According to research in Outliers: The Story of Success, it takes over 10,000 hours of practice to become an expert. However, you don’t have to wait that long to help your audience achieve success.
After getting some positive feedback on one of my recently completed courses, I took a moment to reflect on exactly what I had taught over its eight-week duration. Of course I had done what was expected of me, drawing from my business experience in the U.S. and my language teaching experience here in Japan. After thinking about this particular course, however, I also realized that I had shared quite a few tips from my never-ending experience as a Japanese leaner.
These tips didn’t come from any specific training or work experience from my past. They were simply things that had helped me overcome my language learning hurdles over the past five years.
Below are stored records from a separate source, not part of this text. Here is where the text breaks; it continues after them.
Calculations on ScLiCs2Cl6 (Fm-3m) with r²SCAN yield a formation energy per atom of -2.38 eV/atom.
With PBEsol, we obtain for In3SbAs2 (I-4m2) a formation energy per atom of -0.14 eV/atom.
Calculations on ordered Ge0.75Sn0.25 (P-4m2) with PBEsol yield a formation energy per atom of 0.04 eV/atom.
With HSE06+D3(BJ), we obtain for Hf3TeSe (Cmcm) a formation energy per atom of -0.94 eV/atom.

DFT results

Crystal  Space group  System  Functional  Result
antifluorite Na2Te(111) surface  -  -  r2SCAN meta-GGA  valence band maximum below the vacuum level 4.30 eV
GaCsS2-mC16  -  -  r2SCAN meta-GGA  electronic contribution to the dielectric constant from r2SCAN 3.45
chalcopyrite GaAgTe2  -  -  Meep, on r2SCAN with the gap of HSE06  wire grid polariser extinction ratio (ER) at 365 nm 16.2 dB; transmittance of the wire-grid polarizer at 365 nm 73 %
Zn3Ti3N  Fd-3m, #227  -  r2SCAN meta-GGA  K0 151 GPa
LiCrMo2O8  P-1  -  r2SCAN+U  K0 62 GPa
CsLa2AgS4  Cmcm  (110) surface  r2SCAN+rVV10  E_surf 0.65 J/m2
Ti2C  R-3m  (10-17) surface  r2SCAN meta-GGA  E_surf 2.16 J/m2
Ir4HfMg3(110) surface  Im-3m, #229  -  r2SCAN meta-GGA  E_surf 2.12 J/m2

transition-state theory on ωB97M-V//r2SCAN+rVV10 predicts that NH3 adsorbed on a full inhibitor layer of (dimethylamino)trimethylsilane (bound by SiMe3(NMe2) + H* → SiC3H9* + C2H7N; 2.8 per nm²) on amorphous SiO2 with 4.1 OH/nm² (1.45 nm² surface unit cell, gas-phase pressure of 10 Pa) (remark: r2SCAN+rVV10 missed its lab check on layers' densities and losses; one patch of a glass that a learned potential made; the slab has a lower form) has a log10(equilibrium coverage) of the molecularly adsorbed species at 250 °C, as a fraction of sites and with reactions neglected of -7.8.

DFT results

GGA-PBE predicts that WVSi₄ (P1̄, #2) has a calculated band-gap energy of 0.00 eV.
Measurements on bulk CoPt (phase not stated) find a band gap of 0 eV (metallic, no gap). LDA predicts that Bh CoPt (112̄0) (6.7 Å thick) has a calculated band-gap energy of 0.00 eV.
optB86b-vdW gives PdTa₂Se₅ (Cmcm, #63) a calculated band-gap energy of 0.00 eV.
GGA-PBEsol gives ordered Ta₀.₅Nb₀.₅P (110) (Pmm2, #25) (8.2 Å thick) a calculated band-gap energy of 0.00 eV.
rev-vdW-DF2 predicts that a sheet of SnGeS2Se2 has a calculated band-gap energy of 0.40 eV.
When bulk Ba3In2O6 (tetragonal, I4/mmm) is measured, the band gap is 2.8 eV (powder). vdW-DF2 gives the (101) surface of Ba3In2O6 (I4/mmm) (4.1 Å film) a calculated band-gap energy of 1.18 eV.
PW91 gives ordered Sn₀.₂₅Si₀.₅Ge₀.₂₅ (Fmm2, #42) a calculated band-gap energy of 0.00 eV.
HSE06@PBE predicts that Ga₂AlP₃ (112̄0) (P3m1, #156) (3.8 Å thick) has a calculated band-gap energy of 2.72 eV.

Simulation summary

HgPtCl₆ [C2/m, #12], two-dimensional (2D) nanosheet, 1-layer-thick film by PET-OMat-S+D3(BJ) (machine-learned potential) → formation energy -0.66 eV/atom
ordered TaPtSi₀.₂₅Ge₀.₇₅ [Cm, #8] by r²SCAN+SOC → formation energy -0.40 eV/atom
HfWSi₂C₄ [P3m1, #156] by DFT (r2SCAN) → formation energy 0.01 eV/atom
Y₈O₃N₃ [C222, #21] by MACE-MPA-0 (machine-learned potential) → formation energy -2.01 eV/atom
ScPdSn [P-62m, #189] by MS2 → formation energy -0.94 eV/atom
HfAuAl [P-62m, #189] by DFT (r2SCAN) → formation energy -0.63 eV/atom
ordered In₀.₆Al₀.₁Ga₀.₃P [Pm, #6] by SOGGA → formation energy -0.22 eV/atom
Ca₆CuPtAu [P312, #149] by r²SCAN+rVV10 (remark: doubtful: it includes the strain energy of another functional's geometry) → formation energy -0.40 eV/atom
Sc₃Si₅ [P-62m, #189] by DFT (r2SCAN) → formation energy -0.63 eV/atom; vs lab value: Sc3Si5 (AlB2 type, P6/mmm): formation enthalpy = -569 kJ/mol, or -0.737 eV/atom (298 K)
Zn₆TeS₅ [P31m, #157] by DFT (r2SCAN) → formation energy -0.88 eV/atom
MnPd₃Pt₂ [C2, #5] by r²SCAN+rVV10 (remark: not the ground state) → formation energy -0.31 eV/atom
TaW₇ [Pm-3, #200] by revTPSS (remark: doubtful: it includes the strain energy of another functional's geometry) → formation energy 0.12 eV/atom
ordered Sn₀.₅Ge₀.₅S₀.₅Se₁.₅ [P3m1, #156] by HSE06+D3(BJ) → formation energy -0.33 eV/atom
Ga₄Al₂PSb₃As₂ [P1, #1] by MS2 (remark: doubtful: it includes the strain energy of another functional's geometry) → formation energy -0.26 eV/atom
ZrPd₄Zn₅ [P4/mmm, #123] by DFT (r2SCAN) → formation energy -0.53 eV/atom
ordered Cd₀.₂₅Zn₀.₇₅S₀.₇₅Te₀.₂₅ [Cm, #8] by BEEF-vdW (remark: doubtful: it includes the strain energy of another functional's geometry) → formation energy -0.64 eV/atom
Sr₂CaSe₃ [Cmcm, #63] by DFT (r2SCAN) → formation energy -2.21 eV/atom
Hf₂BC₃ [Imm2, #44] by DFT (r2SCAN) → formation energy -0.18 eV/atom
Cu₃VSeS₃ [R3m, #160] by DFT (PBEsol) → formation energy -0.60 eV/atom
CdHgZnSe₃ [Cm, #8] by r²SCAN+SOC (remark: doubtful: it includes the strain energy of another functional's geometry) → formation energy -0.62 eV/atom
BaSr₂Zn [P4mm, #99] by hybrid DFT (HSE06) (remark: doubtful: it includes the strain energy of another functional's geometry) → formation energy -0.08 eV/atom
SrLaAgSe3 [P21/m] by vdW-DF3-opt2 (remark: doubtful: it includes the strain energy of another functional's geometry) → formation energy -1.60 eV/atom
HfSc₂Pt₂Ag₃ [Amm2, #38] by MACE-MPA-0 (machine-learned potential) → formation energy -0.66 eV/atom
NbNi₅ [F-43m, #216] by DFT (LDA) → formation energy -0.23 eV/atom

{"formula": "platinum manganese (001) (P4/mmm) on ruthenium diphosphide (101) (Pnnm)", "xc": "r2SCAN+rVV10", "remark": "this method failed a lab check: work of separation", "separation work [J/m2]": 3.43}
{"formula": "interface between ScIr and c-BN(110)", "xc": "r2SCAN", "areal energy density of the interface [J/m2]": 2.68}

Simulation summary

According to PET-OMAD-S (machine-learned potential), Al₂CaMgPd₂ (space group P3̄m1) has a lowest Γ-point phonon frequency excluding acoustic modes (imaginary reported as negative) of 66.79 cm⁻¹.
First-principles data

## Sc₂GeTe₄ in C2/m
r²SCAN+rVV10 results
first-step mass loss due to Te release: 19.0 %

Calculations on the (10-1) surface plane of MoB (molybdenum monoboride) (No. 11) with r2SCAN meta-GGA yield an E_vac − E_F of 4.69 eV.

First-principles data

optB86b-vdW gives the (001) surface of RuPdSi2 [P21] (4.7 Å film) (remark: doubtful: the gap is so narrow that the bands may be crossed or inverted) a calculated band gap of 0.09 eV. HSE06 predicts that a sheet of Mo₄Se₃STe₄ has a calculated band gap of 1.72 eV. HSE06 predicts that In₂AlGaP₃As [Pmm2] has a calculated band gap of 1.65 eV. PBEsol+D3(BJ) predicts that Ge₂S₃Se [P1] has a calculated band gap of 2.18 eV. PBEsol predicts that a (001) film of Co₂CuAl (≈8-Å-thick layer with the outermost Al substituted by Zn, indices in the ordered crystal's lattice basis) has a calculated band gap of 0.00 eV. HSE06 predicts that BaTaO₃ [Pm3̄m] has a calculated band gap of 0.00 eV. r²SCAN gives the Si₂CGe(100) surface [P4̄m2] (t_film = 12.2 Å) a calculated band gap of 0.00 eV. RPBE gives Co₂Ni₂Al₃In [I4mm] a calculated band gap of 0.00 eV. HSE06@PBE predicts that 6H-zinc sulfide has a calculated band gap of 3.19 eV. In the lab, ZnS (P63mc) shows a band gap of 3.84 eV (6H). PBE0@PBE predicts that r-boron nitride [R3m] has a calculated band gap of 6.09 eV. Experimentally, it has an optical gap of 5.95 eV (3-layer polytype, 8 K, micro-photoluminescence). PBEsol gives the VTaO₄(010) surface [Cmmm] (t_film = 6.7 Å) a calculated band gap of 0.00 eV. GW (G0W0@PBE) predicts that Ga4As3P [P-43m] has a calculated band gap of 1.60 eV. In the lab, Ga4As3P (alloy, F-43m) shows a band gap of 1.72 eV (film, photoluminescence). HSE06@PBE predicts that the (11-20) surface of β-NaS [P63/mmc] (4.5 Å film) has a calculated band gap of 2.84 eV. LDA gives CuGaI₂Br₂ [C2/m] a calculated band gap of 0.00 eV. HSE06 predicts that MgZn₃O₄ [Amm2] has a calculated band gap of 2.90 eV. In experiments on MgZn3O4 (alloy, P63mc), the band gap is 3.83 eV (film, optical absorption). PBEsol gives the FeCo(112̄0) surface [P6̄m2] (t_film = 6.1 Å) (remark: doubtful) a calculated band gap of 0.00 eV. In experiments on bulk FeCo (phase not stated), the band gap is 0 eV (metallic, no gap).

First-principles data

V5CrGe2 (P-4m2, #115)
functional: r2SCAN
Ge 4p PDOS per atom integrated over occupied states: 3.2
occupied Ge 4p band center relative to the Fermi level: -3.69 eV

Calculated properties

crystal	symmetry	system	method	result
Ba₂MnCdO₄	P4/mmm	under biaxial strain of -1.2% in the (001) plane	PBEsol	a-axis length 3.806 angstrom; c-axis lattice parameter 9.273 angstrom; crystal density 6.255 g/cm³; nearest-neighbor distance averaged over all atoms 2.209 angstrom; shortest bond length from O to its first coordination sphere 1.903 angstrom; first-shell O bond distance (max.) 1.941 angstrom
Cd₅ZnSSe₅	Cm	-	r²SCAN	a-axis length 22.13 angstrom; lattice parameter b 4.244 angstrom; c-axis lattice parameter 7.372 angstrom; crystal density 5.359 g/cm³; nearest-neighbor distance averaged over all atoms 2.552 angstrom; conventional unit cell angle β 109.3 deg
TiSnS₄	C2/m	-	PBE+D3(BJ)	a-axis length 12.68 angstrom; lattice parameter b 3.523 angstrom; c-axis lattice parameter 6.246 angstrom; crystal density 3.989 g/cm³; nearest-neighbor distance averaged over all atoms 2.467 angstrom; conventional unit cell angle β 118.4 deg
Mn₂SeTe	P6̄m2	uniaxially strained by -1.2% along [0001]	PBEsol	a-axis length 3.819 angstrom; c-axis lattice parameter 6.142 angstrom; crystal density 6.773 g/cm³; nearest-neighbor distance averaged over all atoms 2.654 angstrom; shortest bond length from Mn to its first coordination sphere 2.619 angstrom; first-shell Mn bond distance (max.) 2.828 angstrom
First-principles data

HSE06 ΔSCF on r2SCAN+rVV10 geometries run on a-InGaZnO₄ functionalized with OH at 6.9 groups/nm², surface Ga atom (bonded to 3 O, and to C of the adsorbate; 1.1 Å below the adsorbate-free surface's top heavy atom) beside intact adsorbed CF2, θ = 0.86 nm⁻² (remark: its lab check passed, but had no case like this; one small patch, and a learned potential made the glass; the surface is metastable, as it has a lower form; a bond of the surface opens) finished: Ga 2p3/2 binding energy shift relative to the substrate peak = 0.41 eV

Computed values

Ga6N5As in No. 157
functional: DFT (PBEsol)
elastic stiffness constant C13: 78.53 GPa
elastic stiffness constant C33: 319.9 GPa
elastic stiffness constant C44: 73.41 GPa
Poisson's ratio (Voigt–Reuss–Hill average): 0.264
Vickers hardness (empirical model): 13.07 GPa
longitudinal sound speed in the polycrystalline material: 6.671 km/s

Ta2TiMoSi4 in No. 25
functional: optB86b-vdW
average DOS within approximately ±0.2 eV of the Fermi level: 0.457 states/eV per atom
First-principles data

At the PBEsol level, rhombohedral Cd5Se2Te3 (R3m) (remark: without LO-TO splitting) shows a top optical phonon of 187 cm-1. At the r2SCAN level, tetragonal Co3TaTi4 (P4/mmm) (+1.6% uniaxial strain along [110]) (remark: without LO-TO splitting) shows a top optical phonon of 322 cm-1.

Computed values

formula, space group, case, method, lowest optical phonon frequency at Γ (imaginary shown as negative) [cm^-1]
rhombohedral Na2KP, No. 160, -, PBEsol, 77.80
tetragonal Ti2SiC, No. 123, +1% [100] uniaxial strain, LDA, 55.01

DFT results

Calculations on SiCl4 on OCH3-functionalized α-cristobalite SiO2(101) (4.9 OCH3 per nm²) (coverage 0.61 × 10¹⁴ cm⁻², molecular state) with r²SCAN+rVV10 (remark: distant slab atoms move, so it may depend on the cell's size; at best metastable, as a reacted form is lower in r2SCAN+rVV10) yield a surface distortion energy of 0.14 eV, a molecular deformation energy on adsorption of 0.01 eV, an interaction energy of adsorbate and substrate frozen in their adsorbed geometries of -0.54 eV, a dispersion component of the adsorption energy from the nonlocal correlation functional of -0.37 eV, a change in zero-point energy upon adsorption of 0.01 eV and a top harmonic vibrational wavenumber of the adsorbate of 617 cm⁻¹.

DFT results

HgGa4Sb4Te (R3m) | r²SCANh | formation energy -0.26 eV/atom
First-principles data

At the SevenNet-l3i5 (machine-learned potential) level, monoclinic BaPbHgO<sub>2</sub>Br<sub>2</sub> (space group Cm) (remark: without LO-TO splitting) shows a highest Γ-point phonon frequency of 555 cm^-1.
At the DFT-PBEsol level, Cu6S2Se (space group I4/mmm) (remark: without LO-TO splitting) shows a highest Γ-point phonon frequency of 281 cm^-1.
At the DFT-PBEsol level, tetragonal NaMnSb (space group P4/nmm) (remark: not the ground state; without LO-TO splitting) shows a highest Γ-point phonon frequency of 194 cm^-1.
According to MACE-MPA-0 (machine-learned potential), rhombohedral ordered Cd<sub>0.5</sub>Hg<sub>0.5</sub>S<sub>0.5</sub>Te<sub>0.5</sub> (space group R3m) (-1.2% biaxial strain in the (10-10) plane) (remark: without LO-TO splitting) has a highest Γ-point phonon frequency of 260 cm^-1.
According to DFT-PBEsol, CaPdZn (space group Imma) (remark: without LO-TO splitting) has a highest Γ-point phonon frequency of 218 cm^-1.
According to AM05, cubic CuZnGe (space group F-43m) (remark: without LO-TO splitting) has a highest Γ-point phonon frequency of 209 cm^-1.
At the DFT-PBEsol level, tetragonal BeAgVO<sub>4</sub> (space group I-4) (remark: without LO-TO splitting) shows a highest Γ-point phonon frequency of 875 cm^-1.
According to SevenNet-l3i5 (machine-learned potential), cubic Lu<sub>2</sub>B (space group Fm-3m) (remark: without LO-TO splitting) has a highest Γ-point phonon frequency of 271 cm^-1.
At the MACE-MPA-0 (machine-learned potential) level, trigonal Pb<sub>6</sub>S<sub>3</sub>Se<sub>2</sub>Te (space group P3m1) (remark: without LO-TO splitting) shows a highest Γ-point phonon frequency of 236 cm^-1.
At the DFT-r2SCAN level, wurtzite-derived Zn<sub>3</sub>MoN<sub>4</sub> (remark: without LO-TO splitting) shows a highest Γ-point phonon frequency of 848 cm^-1.
At the rev-vdW-DF2 level, trigonal Cd<sub>2</sub>SCl<sub>2</sub> (space group P-3m1) (remark: without LO-TO splitting) shows a highest Γ-point phonon frequency of 255 cm^-1.
At the DFT-HSE06 level, lonsdaleite Si (-2% biaxial strain in the (11-20) plane) (remark: without LO-TO splitting) shows a highest Γ-point phonon frequency of 542 cm^-1. In the lab, unstrained Si (4-layer polytype, P63/mmc) shows a highest zone-centre phonon of 516 cm⁻¹ (powder, Raman at room temperature).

DFT results

BeNi₃Ta₃B₂ in P6̄2m, hexagonal by r2SCAN → ρ 12.39 g cm⁻³, cohesive energy Ec 6.55 eV/atom, electronic DOS g(EF) 0.555 per eV per atom
HgPb₂F₆ in P6̄2c, hexagonal, compare: mixture by PBEsol against the same mixture → PBEsol energy relative to the mixture of competing phases 16 meV/atom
Computed values

a free-standing (10-10) film of 6 cation layers cut from wurtzite (P63mc) ZnO, bare by r²SCAN+rVV10 (remark: not checked against measurements) → surface stress f along the 3.23 Å cell axis (f > 0 for tension) -1.49 N/m, in-plane surface stress normal to the 3.23 Å lattice vector (positive = tensile) -1.17 N/m, absolute in-plane shear surface stress parallel to the 3.23 Å cell edge 0.00 N/m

Many of those who attend my presentations and take my classes seem to appreciate strategies gleaned from my personal triumphs (and failures) with the Japanese language—sometimes just as much as the business and English content I’m trained to share.
So, in other words, your ability to help others achieve their goals doesn’t always hinge on your professional training or experience. Sometimes the simple fact that you can offer a unique perspective or path to reach a goal is enough to help someone else reach theirs. It’s easy for learners (language or otherwise) to fall into a rut of simply doing things the way they’ve always been done (regardless its effectiveness).
Sharing a new technique, tool, or perspective that helps your audience accomplish something can make a world of difference, whether or not you are an expert in your field.